Religious freedom in Cambodia and Vietnam

While the UN review of Cambodia mainly focused on the violation of freedom of expression, ADF International’s report prominently addressed infringements of religious liberty. Despite enjoying constitutional protection of their rights, religious minorities in Cambodia have faced growing hostility in the last few years. For example, in 2016, a group of Montagnard Christian refugees from Vietnam were deported. In the same year, local government authorities broke up a bible study group in Ratanakiri, denying its members freedom of assembly and religion.

In Vietnam, freedom of religion is constitutionally protected but the “Law on Belief and Religion,” which entered into force a year ago, has undermined this. The law subjects religious activity to a higher degree of control through additional registration requirements. It justifies limiting religion on vague grounds such as “national security,” “public order,” and “community well-being.” Enforcement of the law is uneven across different localities and religions, and many believers face unfair treatment. Christianity viewed as a vessel for unwelcomed foreign influence that threatens national customs and traditions. Consequently, Christians are increasingly exposed to intimidation, physical force, or coercion.

Top priority to focus on religious minorities

During the review sessions, many criticized Vietnam for the Law on Belief and Religion. They called on the government to review it and bring it in line with international laws on religious freedom and freedom of speech. Cambodia’s session saw a strong focus on violations of freedom of expression as well as assembly. These violations directly affect Christians and other religious minorities.

“It is very important to participate in this international review process and help improve the human rights situation in as many countries as possible, and especially in Cambodia and Vietnam, for which we also filed reports,”

said Elyssa Koren, Director of UN Advocacy for ADF International.

“Too often, the UN’s review processes focus on the wrong issues, and fundamental human rights are neglected.
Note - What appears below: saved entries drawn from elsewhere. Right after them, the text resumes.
First-principles data

tetragonal MoMnCo₂ in P4/mmm, Zn(Mn), 1 of 8 replaced by r2SCAN (remark: doubtful) -> mean density of states in a window of roughly ±0.4 eV centred on EF 0.703 states/eV per atom, electron spin polarization in an energy window around EF 1.83 %, total magnetic moment per cell 6.108 μB, largest local magnetic moment (spin contribution) 3.323 μB
orthorhombic TaNb₂Mo₂Si₁₀ in Fmmm by r2SCAN-L -> mean density of states in a window of roughly ±0.4 eV centred on EF 0.279 states/eV per atom
tetragonal Nb₂Te in P4/nmm by r2SCAN+SOC -> mean density of states in a window of roughly ±0.4 eV centred on EF 0.621 states/eV per atom
monoclinic La₃InSn₃ in C2/m by vdW-DF-cx -> mean density of states in a window of roughly ±0.4 eV centred on EF 0.705 states/eV per atom
Ca2Ir3O8 in R-3m, Na substituting for Ca, 1 in 4 by r2SCAN -> mean density of states in a window of roughly ±0.4 eV centred on EF 0.594 states/eV per atom
Sr3RuO6 in R-3, neutral Sr vacancy, 40-atom cell by PBEsol -> mean density of states in a window of roughly ±0.4 eV centred on EF 0.452 states/eV per atom, electron spin polarization in an energy window around EF 64.24 %, total magnetic moment per cell 6 μB, largest local magnetic moment (spin contribution) 0.882 μB
Heusler MnCo₂Si in Fm-3m, Au(Co), 1 of 16 replaced by HSE06 -> mean density of states in a window of roughly ±0.4 eV centred on EF 0.255 states/eV per atom, electron spin polarization in an energy window around EF 21.18 %, total magnetic moment per cell 42.29 μB, largest local magnetic moment (spin contribution) 3.566 μB
tetragonal Zr₅Te₄ in I4/m, N(Te), 1 of 12 replaced by vdW-DF-C09 -> mean density of states in a window of roughly ±0.4 eV centred on EF 0.672 states/eV per atom
orthorhombic Fe₄CoNi₃Pt₄ in Imm2 by GAM -> mean density of states in a window of roughly ±0.4 eV centred on EF 0.707 states/eV per atom, electron spin polarization in an energy window around EF -60.11 %, largest local magnetic moment (spin contribution) 3.179 μB
monoclinic Ti₄Co₃IrRh₄ in P2/c by r2SCAN -> mean density of states in a window of roughly ±0.4 eV centred on EF 0.774 states/eV per atom
orthorhombic Mn₅Fe₃ in Cmmm, neutral V(Fe) (next to 4 Fe and 8 Mn), 32-atom simulation cell by r2SCAN (remark: doubtful: the cell may not be fully relaxed) -> mean density of states in a window of roughly ±0.4 eV centred on EF 0.877 states/eV per atom, electron spin polarization in an energy window around EF -17.88 %, total magnetic moment per cell 99.32 μB, largest local magnetic moment (spin contribution) 3.560 μB
V2S3 in P-1, Se substituting for S (site 2 of 3), 1 in 18 by PBEsol -> mean density of states in a window of roughly ±0.4 eV centred on EF 0.608 states/eV per atom, electron spin polarization in an energy window around EF 14.55 %, total magnetic moment per cell 5.959 μB, largest local magnetic moment (spin contribution) 1.467 μB
monoclinic Ta₅NbRu₆ in C2/m, neutral V(Ru) (next to 2 Nb, 5 Ru and 6 Ta), 24-atom simulation cell by MS2 -> mean density of states in a window of roughly ±0.4 eV centred on EF 0.634 states/eV per atom
IrCoCuSi in F-43m, neutral Ir vacancy, 32-atom cell by r2SCAN -> mean density of states in a window of roughly ±0.4 eV centred on EF 0.597 states/eV per atom
monoclinic TaP in P2₁/m by r2SCAN -> mean density of states in a window of roughly ±0.4 eV centred on EF 0.419 states/eV per atom
cubic MgYAgCu in F-43m by r2SCAN -> mean density of states in a window of roughly ±0.4 eV centred on EF 0.623 states/eV per atom
trigonal Nb₂CuCS₂ in P3m1, Ta(Nb) (3-fold site), 1 of 8 replaced by HSE06 -> mean density of states in a window of roughly ±0.4 eV centred on EF 0.208 states/eV per atom
Ti6IrPd in Pm-3, Co substituting for Ir, 1 in 4 by optB88-vdW -> mean density of states in a window of roughly ±0.4 eV centred on EF 1.415 states/eV per atom
tetragonal TiTa₂Fe₃ in P4/mmm, neutral V(Fe) (14-fold site), 24-atom simulation cell by r2SCAN (remark: doubtful) -> mean density of states in a window of roughly ±0.4 eV centred on EF 0.691 states/eV per atom, electron spin polarization in an energy window around EF 34.63 %, total magnetic moment per cell 6.783 μB, largest local magnetic moment (spin contribution) 1.568 μB
tetragonal RhNiZn₂ in P4/mmm by OFR2 -> mean density of states in a window of roughly ±0.4 eV centred on EF 0.437 states/eV per atom
tetragonal Al in I4/mmm, Be(Al), 1 of 36 replaced by PBEsol -> mean density of states in a window of roughly ±0.4 eV centred on EF 0.372 states/eV per atom
monoclinic TiSnSe₄ in P2/c, Te(Se) (next to 2 Sn and 1 Ti), Te doping level: 6.25% by rVV10 -> mean density of states in a window of roughly ±0.4 eV centred on EF 0.406 states/eV per atom
hexagonal MnFeP in P-62m, neutral P-on-Fe antisite, 27-atom cell by r2SCAN -> mean density of states in a window of roughly ±0.4 eV centred on EF 0.467 states/eV per atom, electron spin polarization in an energy window around EF -7.38 %, total magnetic moment per cell 38.29 μB, largest local magnetic moment (spin contribution) 3.294 μB
V5Al in C2/m, Mo substituting for V (site 1 of 3), 1 in 20 by HSE06 -> mean density of states in a window of roughly ±0.4 eV centred on EF 0.634 states/eV per atom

As our report makes clear, the increasing hostility toward Christians and other religious minorities should be at the top of the UN’s priorities.”

What is the Universal Periodic Review?

The Universal Periodic Review mechanism assesses the human rights situation in all 193 UN Member States. The process is state-driven and provides the opportunity for each Member State to declare what actions they have taken to improve the human rights situation in their countries. It is designed to give civil society, as well as fellow UN Member States, an opportunity to help promote fundamental human rights around the world.